PROBLEM DETAILS:
Decide whether each statement below agrees with the article on the FABRIC grant. Answer yes or no for each and quote the words of the article that decide it.
1. FABRIC began in 2019 with a $20 million NSF grant.
2. The University of Illinois leads FAB.
3. The team plans to place FABRIC nodes abroad over the next five years.

A new $3 million grant from the National Science Foundation (NSF) will expand FABRIC, a project to build the nation’s largest cyberinfrastructure testbed, to four distinguished scientific institutions in Asia and Europe. Jim Griffioen, a professor in the Department of Computer Science is a co-principal investigator on the NSF project.

By Lindsey Piercy

 

Science is fast outgrowing the capabilities of today’s internet infrastructure. Capitalizing on artificial intelligence, advanced computation and big data requires robust, interconnected computers, storage networks and software. Additionally, uneven progress in science cyberinfrastructure has led to bottlenecks that slow the process of discovery.

Launched in 2019 with a $20 million grant from the NSF, FABRIC is working to build a platform where computer scientists can test new ways to compute, move and store data.

“Unlike the internet, the new FABRIC network incorporates compute and storage capabilities that transform the way cloud, edge and network applications are designed — resulting in faster, more responsive, efficient, intelligent and secure applications capable of supporting today’s big data requirements,” Jim Griffioen, professor in the UK Department of Computer Science and co-principal investigator on the NSF project, said.

Using the additional funding, FABRIC Across Borders (FAB) will link the infrastructure to areas in Japan, the Netherlands, Switzerland and the United Kingdom.

Griffioen, along with computer science professors Zongming Fei and Ken Calvert, will lead efforts to develop new network services aimed at making it easier for researchers to access and transport massive data sets — such as those used by the international high energy physics community — across the extended FABRIC network. 

"The world has changed a great deal since the basic internet transport protocols were designed. Speeds and storage capacities have improved by factors of at least one million, while the data sets that drive discovery have grown even more,” Calvert explained. “FABRIC/FAB deployment will provide a high performance substrate to support improvements in efficiency and performance for scientists in multiple domains."

FAB, a project led by the University of Illinois, will draw on expertise from researchers at various institutions. Over the next three years, the team will collaborate with international partners to place FABRIC nodes at the University of Tokyo; CERN, the European Organization for Nuclear Research in Geneva, Switzerland; the University of Bristol in the U.K.; and the University of Amsterdam.

MATERIAL SUPPLIED:
Formula  Space group  Functional  Shear modulus [GPa]
Ti6Al2Zn2Cu5  Iba2  ML-r2SCAN meta-GGA  68
triclinic In15AgSe16S8  P1  ML-r²SCAN+rVV10  8.5
FeTi4Sn3Te16  Cmmm  ML-r²SCAN+U  14.8
monoclinic TiAlNaO4  P21/c  ML-r2SCAN meta-GGA  56
tetragonal Ni4ScP2  P42/mnm  ML-r2SCAN meta-GGA  83
tetragonal RhSrBaO4  I4mm  ML-r2SCAN meta-GGA  60
Ag2Zn3Sc  P6mm  ML-r2SCAN meta-GGA  44.1
rhombohedral MnCaO2  R-3m  ML-r²SCAN+U  70
tetragonal MgYLa6  P4/mmm  ML-r2SCAN meta-GGA  17.2
tetragonal Ga3InAl4Ba2  P-4m2  ML-r2SCAN meta-GGA  35.3
orthorhombic Ru2S3N5  Ama2  ML-r2SCAN meta-GGA  47.0
tetragonal MnYTbSrN4  P-42m  ML-r2SCAN meta-GGA  67
NaNiO4  I-43d  ML-r2SCAN meta-GGA  15.4
hexagonal Co2Zn2Sr2O7  P63/mmc  ML-r2SCAN meta-GGA  46.4
hexagonal Pt2Pd6Ca3Li3  P-6m2  ML-r2SCAN meta-GGA  35.2
tetragonal LaKS4  P4/nbm  ML-r²SCAN+rVV10  23.9
monoclinic La3Ca4AsS7  C2/m  ML-r²SCAN+rVV10  35.9
monoclinic C4H3KN2O2Se  P2/c  ML-r²SCAN+rVV10  8.0
tetragonal CuNbPuLiS4  P-4m2  ML-r2SCAN meta-GGA  34.1
TiAl12  R-3  ML-r2SCAN meta-GGA  41.2
tetragonal BeCdGe4  P41  ML-r²SCAN+rVV10  43.4
orthorhombic Ba3Ge2Si  Pnma  ML-r2SCAN meta-GGA  17.7
Rb2U3O8(IO3)4  P21  ML-r2SCAN meta-GGA  16.6
orthorhombic W2Cd5Cr3Zn10N20  Pban  ML-r2SCAN meta-GGA  54
monoclinic MgCd2Cl6  P21/c  ML-r2SCAN meta-GGA  10.9
monoclinic Cu2CeNa2S4  C2/m  ML-r2SCAN meta-GGA  22.5
orthorhombic Pd2CeBa  Pmmn  ML-r²SCAN+rVV10  14.3
cubic SnZr2N4  Fd-3m  ML-r2SCAN meta-GGA  104
rhombohedral InHf2Li2  R-3m  ML-r²SCAN+rVV10  33.4
PdPt2Ga4  C2/m  ML-r²SCAN+rVV10  41.5
orthorhombic Fr2La2CuB3O9  Amm2  ML-r2SCAN meta-GGA  26.4
KTlRe2O8  P-1  ML-r2SCAN meta-GGA  9.5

{"formula": "amorphous La57Al22Sb21 oxide", "xc": "ML-HSE", "remark": "a learned potential made the glass", "predicted energy gap including band tails [eV]": 4.7}
{"formula": "orthorhombic GeAlS", "sg": "Pnna, No. 52", "case": "at 300 K", "xc": "ML-r2SCAN+rVV10", "isotope-pure lattice thermal conductivity (LTC) [W/(m·K)]": 15}
{"formula": "(10-12)-oriented hexagonal GdZnIn surface", "sg": "P-62m, No. 189", "xc": "an ML model of the study of adsorption in HSE06 (starting from r2SCAN's structures)", "hybrid-DFT (HSE06) adsorption energy for *Cl [eV]": -2.6}
{"formula": "tetragonal LaIrC2", "sg": "P41, No. 76", "case": "La vacancy (V_La) diffusion, path: the easiest", "xc": "ML-r2SCAN on a learned potential's paths", "migration energy ΔEm [eV]": 2.0}
{"formula": "P-3m1 MgBr2(0001) on R-3m Ge4As2Te7(0001)", "xc": "ML-r2SCAN+rVV10", "remark": "this method failed a lab check", "separation work [J m-2]": 0.2}
{"formula": "monoclinic C7H16B9N", "sg": "Cc, No. 9", "xc": "ML-r2SCAN+rVV10", "effective mass of electrons [m_e]": 9}
{"formula": "hexagonal Re", "sg": "P63/mmc, No. 194", "case": "isolated Mo solute atom", "xc": "ML-r²SCAN", "dissolution energy from the elemental solute [eV]": -0.1}
{"formula": "tetragonal Na2BaSiS4", "sg": "I-42m, No. 121", "xc": "ML-r²SCAN", "electronic dielectric constant": 4.0}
According to ML-HSE06, Zn(C4H4N2)(SCN) (space group C2/m) has an estimated band gap of 4.24 eV. At the ML-r²SCAN+rVV10 level, melt-quenched amorphous HfScBAlO<sub>x</sub>N<sub>y</sub> (Hf:Sc:B:Al = 46:28:17:9, O:N = 50:50) (remark: a learned potential made the glass) shows a density of 6.80 g/cm³. According to ML-r2SCAN, paired Si-on-Fe and Fe-on-Si antisites in FeRh<sub>4</sub>SiIn<sub>2</sub> (space group P4/mmm, No. 123) (charge: 0) has an energy to exchange two nearby atoms of 0.61 eV. According to ML-r2SCAN, KFeGe<sub>2</sub>SiO<sub>8</sub> (space group P-1, No. 2) has an electronic permittivity of 2.89.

Learned estimates of DFT results for known or invented materials.

ML-r2SCAN+rVV10 predicts that the (20-1) surface of K3Zr2S11 (C2/c) has a predicted gap at face of 1.8 eV.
* hexagonal Y3Mg3Cu2Pt in P-62m, hexagonal: ML-r2SCAN interband part of Im ε(ω) at a photon energy of 0.75 eV 47.6
* amorphous Si49Ca31Co15Sn5 oxide: ML-r2SCAN+rVV10 (remark: a learned potential made the glass) cation coordination number (mean) 4.85
* hexagonal Ti5Si3N in P6_3/mcm, hexagonal: ML-r2SCAN perceptual lightness L* 76.3
* orthorhombic La8Ag3Cu2 in Cmmm, orthorhombic: ML-r2SCAN reflectivity (650 nm) 63.9 %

Surrogate-model predictions for real and hypothetical materials

ML-DFT (r2SCAN) run on Tl2Si2O7 (P21/c, no. 14), at 300 K finished: isotopically pure lattice thermal conductivity = 2.24 W/(m K)
ML-hybrid DFT (HSE06) run on Cs2NaNiPd2RhTe6 (C2/m, no. 12) finished: predicted band gap = 0.96 eV
an ML model of the study of adsorption in HSE06+D4 (starting from r2SCAN's structures) run on Al21Cu17Ni2(1 1 1) slab (Fm-3m, no. 225) finished: adsorption energy of H by HSE06+D4 = -0.46 eV
ML-r2SCAN+rVV10 with HSE06 band edges run on I41/a SrWO4(001) on R-3m GeSb2Te4(0001) finished: valence offset (film less substrate) = -3.61 eV
ML-r2SCAN+rVV10 run on trigonal HfSe2(0001) with a CsCl-type PrMg(110) overlayer (remark: this method failed a lab check) finished: work of separation = 1.32 J/m²
ML-DFT (r2SCAN) run on Ta3Mo3C (Fd-3m, no. 227) finished: formation energy = -0.30 eV/atom
ML-DFT (r2SCAN) run on Ce2Ti2In6Ni6Sn (P-4m2, no. 115) finished: predicted band gap = 0.00 eV
ML-DFT (r2SCAN) run on amorphous Ni74Hf17Si9 (remark: a learned potential made the glass; the modulus is about 15% above a fully relaxed glass's) finished: Young's modulus = 127 GPa
ML-DFT (r2SCAN) run on LaGaIrO6 (P-31c, no. 163) finished: shear modulus = 51 GPa
ML-RPBE run on Ta5V(1 1 0) slab (Cmmm, no. 65) finished: adsorption energy of OH by RPBE = -1.69 eV
ML-DFT (r2SCAN) run on ZrTi12Sn3O32 (C2, no. 5) finished: formation energy = -3.07 eV/atom
ML-DFT (r2SCAN) run on NbNi6Al (Pm-3m) finished: formation energy = -0.35 eV/atom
# Properties predicted by machine learning for real and hypothetical materials (not calculations)

With ML-r2SCAN+rVV10 shifted to the HSE06 gap, we obtain for N12H18 [R-3] a RI at 589 nm (polarization ⊥ c) of 1.6. Calculations on Mg2SbCrN4 [I-42m] with ML-r2SCAN shifted to the HSE06 gap yield a RI at 589 nm (polarization ⊥ c) of 2.8. With ML-r2SCAN+rVV10 shifted to the HSE06 gap, we obtain for Cs4Ag2BiSb [P-6m2] a RI at 589 nm (polarization ⊥ c) of 3.6. Calculations on TlZn(NO2)3 [R3] with ML-r2SCAN shifted to the HSE06 gap yield a RI at 589 nm (polarization ⊥ c) of 1.9.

Values estimated by a neural network for real and hypothetical materials (not simulated directly).

ML-DFT-r2SCAN predicts that non-crystalline Ni0.71Co0.29 (remark: a learned potential made the glass) has a per-atom formation energy of 0.09 eV atom⁻¹.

Properties predicted by machine learning for materials that may not exist (not calculations):

We ran ML-DFT-r2SCAN on BaPbSi2O6 (Cmcm) and found that its static permittivity is 10.3.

Crystal; Theory; Specific interfacial energy [J/m2]
Co contact on AlN(0001); ML-r2SCAN; 3.34
CaMg2 contact on AlAs(001); ML-r2SCAN; -0.66
Zr contact on Ga2AsP(001); ML-r2SCAN; -1.97
LaPt2 on O-terminated diamond(111); ML-r2SCAN; -3.17
ScGe contact on Ga2AsP(001); ML-r2SCAN; -0.26
TiS on 6H-SiC(0001); ML-r2SCAN; 1.65
NbCo2Ga contact on InGaAs2(001); ML-r2SCAN; 1.38
MgIr2 contact on AlSb(001); ML-r2SCAN; 0.36
VN on ZnTe(110); ML-r2SCAN; 0.96
MgAg on diamond(110); ML-r2SCAN; 4.19
LaIr2 on CdS(0001); ML-r2SCAN; -0.74
ZrNi on BP(110); ML-r2SCAN; 0.48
Task: estimate the ML-r²SCAN result for trigonal Ni-Cu-Al compound Ni$_{2}$CuAl$_{3}$ (P$\bar{3}$m1, no. 164).
Answer: lowest bulk plasmon energy 18 eV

OUTPUT FOR THIS TASK:
1. Yes: "Launched in 2019 with a $20 million grant from the NSF"
2. Yes: "FAB, a project led by the University of Illinois"
3. No: "Over the next three years, the team will collaborate with international partners to place FABRIC nodes"